CATEGORY: Client Update for Public Agencies, Fire Watch, Law Enforcement Briefing Room
CLIENT TYPE: Public Employers, Public Safety
DATE: Feb 05, 2020

L.F. is the divorced father of two daughters who attended school within the Lake Washington School District in Washington State. L.F. believed his daughters had anxiety and behavioral disorders that adversely affected their educational performance. He had a number of disagreements with District staff regarding the best ways to address these issues and what he saw as discrimination against him as a divorced father.

The District argued that beginning in March 2015, L.F. used a pattern of abusive communications to school staff including “incessant emails to staff accusing them of wrongdoing, making presumptuous demands,” and insulting them. He would also act in an “aggressive, hostile, and intimidating manner” at in-person meetings. District employees complained that L.F.’s time-consuming communications made District staff feel threatened and intimidated.

In November 2015, the District implemented a Communication Plan for L.F. Under the plan, the District limited L.F.’s substantive communications with the District about his daughters’ education to bi-weekly, in-person meetings with two District administrators. The District advised L.F. not to “email or attempt to communicate (in any form) with any District employees” aside from the bi-weekly meetings, “as they will not respond to [his] emails or attempts to communicate.” The Communication Plan’s restrictions did not: apply in the event of an emergency;  effect L.F.’s right to appeal the school’s decision regarding the accommodation plan L.F. wanted for his daughter; nor bar him from attending school activities or accessing school records. The District informed its employees who worked with L.F.’s daughters about the Communication Plan via email.

L.F. followed the requirements of the Communication Plan for a few weeks, but the District found he violated it in January 2016. As a result, the District further restricted the meetings between L.F. and District administrators, cutting back from bi-weekly to once a month. Over the succeeding months, L.F. requested the District to lift or modify the Communication Plan, but the District refused.

In March 2017, L.F. sued the District alleging that the Communication Plan violated his First Amendment rights and that the District discriminated and retaliated against him in violation of both federal and state law. Both parties requested the Court make a ruling that the other party had no case because were no facts in dispute. The trial court ruled in the District’s favor and dismissed all of L.F.’s claims. L.F. appealed to the Ninth Circuit.

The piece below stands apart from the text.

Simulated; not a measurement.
{"formula": "SI2O6", "space_group": "C2/c", "property": "point defect", "of": {"defect": "interstitial Cu"}, "method": {"name": "HSE06 supercell at one k-point, with the atoms held where r²SCAN+rVV10 left them after a search in PBEsol, and corrected for its size", "program": "VASP 6.6.1, with our DFT code for the band gap and the permittivities, and pydefect 0.10.1 for the correction", "known_error": "Twelve levels of V to Ni in five semiconductors, none an oxide or halide, lay 0.2 eV too near the valence band on average and up to 0.75."}, "notes": ["Charges from +3 to −3 were calculated, in a supercell of 54 atoms whose images lie 9.8 Å apart. There, at one mean-value k-point, away from Γ, VASP relaxed 15 defect structures with PBEsol, and then, with r²SCAN+rVV10, the best at each charge that the defect held. A relaxation stops, often at its first step in the second functional, once it is predicted to gain under 4 meV more in the first or 8 meV in the second, and that gain is counted. One that runs out of steps may have up to 50 meV left. The size correction (after Kumagai and Oba) uses a static permittivity of 4 to 47 by axis.", "Each charge's spin was chosen at a k-point that splits degenerate levels, and in PBEsol unless another came close there, so a higher one may be the true one. Only its likeliest places were calculated, so a lower one may have been missed. Only the nearest neighbours are listed, so longer bonds may be left out.", "The remaining notes are on the crystal's structure and ground state.", "The gap in r²SCAN+rVV10 is typically 20 to 30% too narrow, by our tests."], "caution": "Some of these results are doubtful; see the notes after them.", "structure": {"cell": {"a": 15.198, "b": 4.681, "c": 9.826, "beta": 125.14}, "sites": [["S", "4e", 0, 0.1852, 0.25], ["I", "8f", 0.1635, 0.2898, 0.7531], ["O", "8f", 0.0215, 0.3615, 0.1471], ["O", "8f", 0.0947, 0.0025, 0.3686], ["O", "8f", 0.2159, 0.4902, 0.1417]], "relaxed_in": "r²SCAN+rVV10", "starting_structure": "a calculated one from the Materials Project"}, "values": {"host_band_gap_eV": 3.08, "stable_charges": [2, 1], "further_charges_may_be_stable": true, "transition_levels": [{"charges": "+2/+1", "above_valence_band_eV": 1.74, "below_conduction_band_eV": 1.34}]}, "ground_state": {"method": "r²SCAN+rVV10", "program": "our DFT code", "energy_above_hull_meV_per_atom": 0, "magnetic_order": "none"}, "notes_on_the_results": {"notes": ["VASP then ran HSE06 on seven of the defect's structures and on the perfect cell, with the atoms held. Those are the states that were stable in r²SCAN or might become so, with any other spin that lay lowest in PBEsol but that neither of the two could hold, and the hybrid hasn't tested any other charge. The valence-band top is the perfect cell's highest level, moved by r²SCAN's step from its k-point to the true top, and the gap of 3.1 eV is HSE06's by our DFT code. These values leave out spin–orbit coupling, which narrows the ground state's gap by 0.10 eV.", "The study in r²SCAN has these doubts. At a charge of +3, but for the move of the valence-band top to HSE06's, holes are bound hardly more deeply than in the perfect crystal, if at all, and may lie on the host. So that charge isn't counted. A charge more negative than −1 would be unusual for this defect, and isn't counted. Its last electrons may be trapped on the host's atoms beside it. Whether a charge more positive than +2 is stable isn't known, since that turns on an energy that this method can't give. Whether a charge more negative than +1 is stable isn't known, since that turns on an energy that this method can't give. The hybrid ran only on its structures, so a level beside a charge of +3 and −3 isn't settled here either.", "As the Fermi level rises through the gap, the defect's charge seems to go from +2 to +1, then −3. (+2/+1) lies 1.74 eV above the valence-band top and 1.34 eV below the conduction-band bottom. (+1/−3) isn't settled, and came out 2.20 eV above the valence-band top and 0.88 eV below the conduction-band bottom. It takes more than one electron at once (negative U), and there the charge 0 lies 0.26 eV higher, −1 lies 0.19 eV higher and −2 lies 0.36 eV higher.", "Counting from the valence-band top, the study from r²SCAN+rVV10's energies, in the same gap, has (+3/+2) at 0.16 eV; (+2/+1) at 1.57 eV; (+1/−3) at 2.19 eV. Not all of that study's levels are settled.", "At a charge of +1, it has 4 O at 2.05 to 2.08 Å. At a charge of +2, with one unpaired electron and 75% of the atoms' spin on one Cu, it has 4 O at 1.97 Å. At a charge of −3, it has 3 O at 1.96 to 2.16 Å, and 4 O atoms have moved 0.7 to 0.9 Å off their sites.", "At a charge of −3, HSE06 leaves a force of 0.7 eV/Å, net of any in the perfect cell, on an atom, so that state might gain up to some tenths of an eV by relaxing.", "At a charge of −1 and −3 at least one starting structure didn't settle, or rearranged the whole cell, and is left out. Where Cu has a partly filled d or f shell, its levels are less sure, since its structures and spins come from semilocal functionals, and a hybrid too can misplace such a shell.", "HSE06 often makes so wide a gap too narrow, by a few tenths of an eV or, in the widest, by over 2 eV, so levels may lie further from one edge or both than is given, and one just inside the true gap may be missed."]}, "run_times": {"this_property": ["Our DFT code, r²SCAN single point (18 atoms, 40 k-points): 10 s on 4 vCPUs (AMD EPYC).", "Our DFT code, r²SCAN single point (18 atoms, 135 k-points): 12 s on 16 vCPUs (AMD EPYC).", "Our DFT code, r²SCAN single point with band energies (18 atoms, 40 k-points, bands at 86 k-points): 11 s on 16 vCPUs (AMD EPYC).", "Our DFT code, r²SCAN single point with band energies, 2 runs (18 atoms, 40 k-points): 13 s (bands at 18 k-points) and 17 s (bands at 26 k-points) on 4 vCPUs (AMD EPYC).", "Our DFT code, HSE06 single point with band energies (18 atoms, 45 k-points, bands at 5 k-points): 2.6 min on 16 vCPUs (AMD EPYC).", "Our DFT code, r²SCAN single point with band energies (18 atoms, 81 k-points, bands at 4 k-points): 16 s on 4 vCPUs (AMD EPYC).", "Our DFT code, r²SCAN DFPT Γ-point phonons, permittivity and Born charges with their ground state (18 atoms, 60 k-points, further k-points of its own for the field's response): 72 s on 16 vCPUs (AMD EPYC).", "Our DFT code, r²SCAN DFPT Γ-point phonons with their ground state (18 atoms, 225 k-points): 93 s on 16 vCPUs (AMD EPYC).", "pydefect, finite-size charge corrections, 25 runs: 2 to 4 s each on 4 vCPUs, summing to 69 s.", "Its runs, timed or not, include those on the perfect crystal, and the semilocal search for the defect's structures."]}}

On appeal, L.F. argued that the Communication Plan violated his First Amendment rights by prohibiting him from communicating with his children’s teachers or from challenging District decisions. The court found this to be an overstatement. The Communication Plan did not entirely prohibit such communication or challenges; rather, it limited L.F. to specified channels – the bi-weekly meetings. The Court found the District was within its rights to impose such a limitation. L.F. did not have a constitutional right to force the District to listen to his views, and the First Amendment does not require the District to respond to speech directed toward it.

L.F. also argued the District went beyond simply regulating the speech to which it would respond. The only so-called “sanction” in the plan for unapproved communications was that District employees would not respond to L.F.’s attempts to communicate. Therefore, the Communication Plan regulated the District’s conduct, not L.F.’s, and it did not violate L.F.’s First Amendment rights.

Even assuming the Communication Plan restricted L.F.’s speech, the  Ninth Circuit agreed with the trial court that it did not violate his First Amendment rights. L.F.’s communication occurred in classrooms and other government property that are not open to the general public, so regulation of expressive activity need only be reasonable. The Court agreed with the trial court that the Communication Plan was a reasonable effort to manage a parent’s relentless and unproductive communications with District staff. As such, it did not violate L.F.’s First Amendment rights even if it restricted his speech.

Ultimately, the Court affirmed the trial court’s ruling in favor of the District.

L. F. v. Lake Washington School Dist., 2020 WL 253572 (2020).

Note:

This case provides guidance public agency administrators can use for handling abusive conduct from members of the public.  While the public agency cannot restrict the public’s First Amendment speech rights, this case shows that the public agency need not respond to, or can limit its response to abusive or time-consuming communications.